* **Problem details**
According to the article on walking or cycling to school, which charity did the school invite to come in and enthuse the children?

* **Text block**
════
They know it's a minor miracle that no one has yet been crushed by the
cars jostling to get as close as possible to the school gates. But
thanks to the government's refusal to legislate, there is little they
can do. Far from freeing us from effort, the absence of regulation
wastes everybody's time.
At my suggestion, the school invited the charity Living Streets
<https://www.livingstreets.org.uk/> to come in and enthuse the children
about walking or cycling to school. I attended the first assembly at
which one of their organisers spoke. She was lively, funny and
captivating. With the help of a giant puppet and the promise of badges
if they joined in, the children went wild for her, and for the cause.
The school, led by its committed headteacher, has done everything it can
to support the scheme.
For a few weeks, it worked. Everyone noticed the difference. No longer
were cars mounting the pavement – and almost mounting each other –
outside the gates. The children were using their legs, families were
talking to each other on the way. But the cars have crept back in, and
now, though the clever and catchy programme continues, we're almost back
where we started: school begins and ends under a cloud.
Some of the drivers are the people who were elbowing in before; others
occupy the space vacated by those who respect the scheme. Living Streets
will keep returning, but, now that the first flush of enthusiasm has
abated, sustaining the programme will be harder.
════
* **Source data**
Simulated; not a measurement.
{"formula": "Y2Bi", "space_group": "P4/nmm", "property": "relaxed structure and formation energy", "method": {"name": "r²SCAN+rVV10", "program": "dft", "known_error": "On compounds with a large volume per atom in our tests, it missed measured formation enthalpies by 0.06 eV per atom and volumes by 1.7% on average. Its competing phases and elements may have used any of our builds. Put on one zero, their energies agreed within 0.13 meV per atom in nine of ten, but about one magnetic run in fifty ended in another state."}, "notes": ["A learned potential took the relaxation's first steps, and DFT finished it. No distortion of lower symmetry was looked for, except any that an order of spins or orbitals brings, so the crystal may be unstable against one.", "The values with spin–orbit coupling rest on a further run, with no atom moved and the spins started along c. All the others leave it out. In our tests on four compounds of Pb, formation energies lay 0.12 eV per atom below measured enthalpies on average without the coupling, and 0.03 below with it.", "The hull is built from a list of measured and predicted phases of these elements, in the same method. Most of those were relaxed by a learned potential and then loosely by DFT, which in a few left the potential's cell as it was.", "In our tests the cohesive energies of 22 transition metals missed by 0.4 eV per atom on average, and a compound carries its elements' errors in proportion.", "Without spin–orbit coupling, which lowers free atoms of Tl, Pb, Bi and Po, the cohesive energy is too high.", "The states at the Fermi level are averaged over about 0.1 eV.", "A label such as Y1 counts that element's sites, in the structure's order.", "The formation energy is relative to hcp Y (ferromagnetic in r²SCAN+rVV10, unlike the real metal; the moments lower that metal by about 40 meV per Y atom) and rhombohedral Bi."], "caution": "Some of these results are doubtful; see the notes after them.", "structure": {"origin_choice": 2, "cell": {"a": 4.529, "c": 8.587}, "sites": [["Y", "2a", 0.75, 0.25, 0], ["Y", "2c", 0.25, 0.25, 0.3497], ["Bi", "2c", 0.25, 0.25, 0.7187]], "relaxed_in": "r²SCAN+rVV10", "before_relaxation": {"source": "a calculated one from the Open Quantum Materials Database", "space_group": "P4/nmm", "origin_choice": 2, "cell": {"a": 4.556, "c": 8.568}, "sites": [["Y", "2a", 0.75, 0.25, 0], ["Y", "2c", 0.25, 0.25, 0.3469], ["Bi", "2c", 0.25, 0.25, 0.717]]}}, "values": {"formation_energy_eV_per_atom": -0.789, "energy_above_hull_meV_per_atom": 1, "cohesive_energy_eV_per_atom": 4.53, "band_gap_eV": 0.0, "states_at_fermi_level_per_eV_per_atom": 0.61, "unenhanced_sommerfeld_coefficient_mJ_per_K2_per_mol_of_atoms": 1.44, "density_g_per_cm3": 7.29, "volume_Å3_per_atom": 29.36, "magnetic_order": "ferromagnetic", "kind_of_order_is_decided_in_this_method": false, "net_moment_μB_per_formula_unit": 0.32, "formation_energy_with_spin_orbit_eV_per_atom": -0.762, "band_gap_with_spin_orbit_eV": 0.0, "states_at_fermi_level_with_spin_orbit_per_eV_per_atom": 0.62, "dimensions_of_bonding": 3, "is_polar": false, "nearest_neighbours_Å": {"Y–Bi": 3.17, "Y–Y": 3.2}, "neighbours": {"Y1": "8 Y (4 at 3.20 and 4 at 3.76 Å) and 4 Bi at 3.31 Å [distorted cuboctahedron]", "Y2": "5 Bi (1 at 3.17 and 4 at 3.26 Å) and 4 Y at 3.76 Å", "Bi": "9 Y (1 at 3.17, 4 at 3.26 and 4 at 3.31 Å)"}, "lowest_mixture_of_other_formulas": [{"formula": "Y5Bi3", "space_group": "Pnma", "share_of_atoms": 0.889, "formation_energy_eV_per_atom": -0.889, "structure_is_from": "the Materials Project"}, {"formula": "Y", "share_of_atoms": 0.111}], "energy_above_that_mixture_meV_per_atom": 1}, "notes_on_the_results": {"notes": ["Learned potentials relaxed some other structures of this formula and put them higher, and DFT didn't calculate them, so one may still be lower. The nearest is in space group I4/mmm, and is estimated to lie about 40 meV per atom higher.", "The relaxed crystal is itself among the listed phases, one from OQMD.", "The magnetic order is undecided, since the lowest states are too close to rank with confidence. DFT often gives a metal weak moments that the real one lacks, so this one's may not be real."]}, "run_times": {"relaxation_and_ground_state": ["The learned potential PET-MAD, first guess at the structure, which DFT may not use (6 atoms): 11 s on 4 vCPUs (AMD EPYC).", "r²SCAN+rVV10 single point, 7 runs (6 atoms): from 8 s (294 k-points, light settings) to 31 s (294 k-points, spin-polarised, light settings) on 4 vCPUs (AMD EPYC), summing to 2.3 min.", "r²SCAN+rVV10 single point, 8 runs (spin-polarised): from 11 s (12 atoms, 144 k-points, light settings) to 54 s (24 atoms, 72 k-points, light settings) on 16 vCPUs (AMD EPYC), summing to 2.6 min.", "r²SCAN+rVV10 relaxation, 4 runs (spin-polarised): from 14 s (6 atoms, 192 k-points, 5 steps) to 2.7 min (24 atoms, 64 k-points, 4 steps) on 16 vCPUs (AMD EPYC), summing to 5.8 min.", "r²SCAN+rVV10 single point with band energies (6 atoms, 512 k-points, bands at 126 k-points, spin-polarised): 16 s on 16 vCPUs (AMD EPYC).", "r²SCAN+rVV10 single point with density of states (6 atoms, 128 k-points, 1,024-point k-mesh for the density of states, spin-polarised): 10 s on 16 vCPUs (AMD EPYC).", "r²SCAN+rVV10+SOC single point with density of states (6 atoms, 128 k-points, 1,024-point k-mesh for the density of states): 19 s on 16 vCPUs (AMD EPYC).", "Together these used 2.6 vCPU-hours."]}}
════
* **Reply**
Living Streets